• **YOUR OBJECTIVE**
Where a line in the records below includes "ionisation", pull that line out.

====== STUDY MATERIAL ======

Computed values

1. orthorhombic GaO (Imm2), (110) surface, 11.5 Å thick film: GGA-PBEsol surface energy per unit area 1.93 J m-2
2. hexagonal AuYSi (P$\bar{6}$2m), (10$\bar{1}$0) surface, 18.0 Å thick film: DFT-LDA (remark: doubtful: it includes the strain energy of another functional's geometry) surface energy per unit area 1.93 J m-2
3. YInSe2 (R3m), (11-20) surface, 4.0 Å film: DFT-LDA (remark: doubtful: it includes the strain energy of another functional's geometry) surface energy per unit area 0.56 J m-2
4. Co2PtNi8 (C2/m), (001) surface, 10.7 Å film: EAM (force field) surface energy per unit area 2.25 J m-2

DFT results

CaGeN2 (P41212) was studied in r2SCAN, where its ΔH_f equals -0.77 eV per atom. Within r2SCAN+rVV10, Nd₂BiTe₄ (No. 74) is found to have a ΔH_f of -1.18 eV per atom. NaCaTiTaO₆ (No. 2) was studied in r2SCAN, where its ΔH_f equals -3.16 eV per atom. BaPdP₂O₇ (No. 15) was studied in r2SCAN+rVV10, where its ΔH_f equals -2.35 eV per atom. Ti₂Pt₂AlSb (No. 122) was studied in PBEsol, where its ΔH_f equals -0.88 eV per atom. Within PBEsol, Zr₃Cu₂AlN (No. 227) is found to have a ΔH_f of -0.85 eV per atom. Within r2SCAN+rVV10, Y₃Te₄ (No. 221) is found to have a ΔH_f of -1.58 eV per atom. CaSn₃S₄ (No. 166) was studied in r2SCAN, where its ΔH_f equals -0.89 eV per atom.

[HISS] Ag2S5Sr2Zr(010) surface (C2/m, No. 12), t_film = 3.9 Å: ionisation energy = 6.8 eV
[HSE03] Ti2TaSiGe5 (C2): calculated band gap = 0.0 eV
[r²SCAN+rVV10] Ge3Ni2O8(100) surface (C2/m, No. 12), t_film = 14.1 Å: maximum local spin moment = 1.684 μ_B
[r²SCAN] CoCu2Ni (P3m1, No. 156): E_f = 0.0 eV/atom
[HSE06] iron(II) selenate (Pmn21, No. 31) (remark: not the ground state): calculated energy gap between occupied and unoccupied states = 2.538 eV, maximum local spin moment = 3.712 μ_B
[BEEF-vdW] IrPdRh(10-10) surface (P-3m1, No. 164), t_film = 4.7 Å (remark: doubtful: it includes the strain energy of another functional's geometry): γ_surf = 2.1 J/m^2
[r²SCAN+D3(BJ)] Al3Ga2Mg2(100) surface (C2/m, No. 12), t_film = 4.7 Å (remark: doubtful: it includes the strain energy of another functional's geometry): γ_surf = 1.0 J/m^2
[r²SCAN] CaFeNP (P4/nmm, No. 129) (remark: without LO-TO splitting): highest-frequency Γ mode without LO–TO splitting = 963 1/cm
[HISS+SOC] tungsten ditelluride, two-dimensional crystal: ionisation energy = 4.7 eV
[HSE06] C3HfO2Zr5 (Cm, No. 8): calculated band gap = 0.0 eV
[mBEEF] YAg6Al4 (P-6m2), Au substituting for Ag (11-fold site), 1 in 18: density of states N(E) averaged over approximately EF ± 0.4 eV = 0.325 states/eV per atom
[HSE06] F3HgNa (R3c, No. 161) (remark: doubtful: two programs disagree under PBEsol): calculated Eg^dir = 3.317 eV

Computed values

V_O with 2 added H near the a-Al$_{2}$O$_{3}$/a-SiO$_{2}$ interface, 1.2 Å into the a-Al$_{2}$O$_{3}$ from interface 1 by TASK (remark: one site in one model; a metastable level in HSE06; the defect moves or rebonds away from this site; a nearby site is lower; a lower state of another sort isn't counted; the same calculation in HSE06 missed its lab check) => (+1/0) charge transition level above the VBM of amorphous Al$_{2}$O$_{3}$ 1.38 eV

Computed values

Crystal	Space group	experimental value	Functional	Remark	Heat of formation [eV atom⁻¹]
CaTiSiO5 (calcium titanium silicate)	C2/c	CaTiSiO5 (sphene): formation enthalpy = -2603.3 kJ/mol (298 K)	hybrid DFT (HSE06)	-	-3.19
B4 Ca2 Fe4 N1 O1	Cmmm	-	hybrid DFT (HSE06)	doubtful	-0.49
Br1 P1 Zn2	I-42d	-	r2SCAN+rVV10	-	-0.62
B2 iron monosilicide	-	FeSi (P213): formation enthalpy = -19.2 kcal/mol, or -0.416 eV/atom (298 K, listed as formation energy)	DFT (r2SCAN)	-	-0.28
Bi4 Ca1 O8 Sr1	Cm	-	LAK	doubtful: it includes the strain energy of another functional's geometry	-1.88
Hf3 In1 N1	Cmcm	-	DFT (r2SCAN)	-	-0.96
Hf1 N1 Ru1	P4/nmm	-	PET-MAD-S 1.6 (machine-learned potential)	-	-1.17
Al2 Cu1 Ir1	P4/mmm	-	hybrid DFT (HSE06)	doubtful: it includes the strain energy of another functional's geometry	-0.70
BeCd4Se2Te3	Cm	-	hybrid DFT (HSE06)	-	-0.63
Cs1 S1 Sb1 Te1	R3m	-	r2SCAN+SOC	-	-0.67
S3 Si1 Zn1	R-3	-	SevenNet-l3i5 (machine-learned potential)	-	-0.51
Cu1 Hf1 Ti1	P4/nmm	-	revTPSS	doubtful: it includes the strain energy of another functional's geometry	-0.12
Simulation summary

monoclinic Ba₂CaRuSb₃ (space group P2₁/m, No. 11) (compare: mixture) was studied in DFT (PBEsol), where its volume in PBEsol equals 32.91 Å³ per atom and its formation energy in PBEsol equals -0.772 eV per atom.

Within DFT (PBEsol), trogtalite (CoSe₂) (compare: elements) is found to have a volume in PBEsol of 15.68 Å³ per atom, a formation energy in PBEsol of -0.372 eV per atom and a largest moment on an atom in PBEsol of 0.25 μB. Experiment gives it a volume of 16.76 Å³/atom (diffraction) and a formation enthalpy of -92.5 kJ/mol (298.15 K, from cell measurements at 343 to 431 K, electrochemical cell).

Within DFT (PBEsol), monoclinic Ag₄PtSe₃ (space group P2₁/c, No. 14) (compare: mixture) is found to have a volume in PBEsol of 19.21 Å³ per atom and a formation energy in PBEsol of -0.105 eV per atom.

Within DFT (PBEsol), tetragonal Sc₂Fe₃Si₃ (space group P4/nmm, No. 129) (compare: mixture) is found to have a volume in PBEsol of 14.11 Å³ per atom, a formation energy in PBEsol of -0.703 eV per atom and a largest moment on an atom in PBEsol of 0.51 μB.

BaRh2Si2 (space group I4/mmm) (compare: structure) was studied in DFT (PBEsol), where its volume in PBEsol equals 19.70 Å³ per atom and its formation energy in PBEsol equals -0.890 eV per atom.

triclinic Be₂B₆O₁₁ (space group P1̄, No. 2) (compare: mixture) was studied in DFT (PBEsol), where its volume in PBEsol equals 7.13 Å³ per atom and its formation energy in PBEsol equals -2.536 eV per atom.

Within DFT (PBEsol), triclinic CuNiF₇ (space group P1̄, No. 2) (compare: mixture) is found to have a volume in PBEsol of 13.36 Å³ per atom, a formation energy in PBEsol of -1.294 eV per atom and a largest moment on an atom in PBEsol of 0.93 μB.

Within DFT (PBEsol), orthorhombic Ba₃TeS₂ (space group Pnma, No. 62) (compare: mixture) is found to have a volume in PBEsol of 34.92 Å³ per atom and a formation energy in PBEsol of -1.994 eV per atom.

======

• **WRITTEN ANSWER**
[HISS] Ag2S5Sr2Zr(010) surface (C2/m, No. 12), t_film = 3.9 Å: ionisation energy = 6.8 eV
[HISS+SOC] tungsten ditelluride, two-dimensional crystal: ionisation energy = 4.7 eV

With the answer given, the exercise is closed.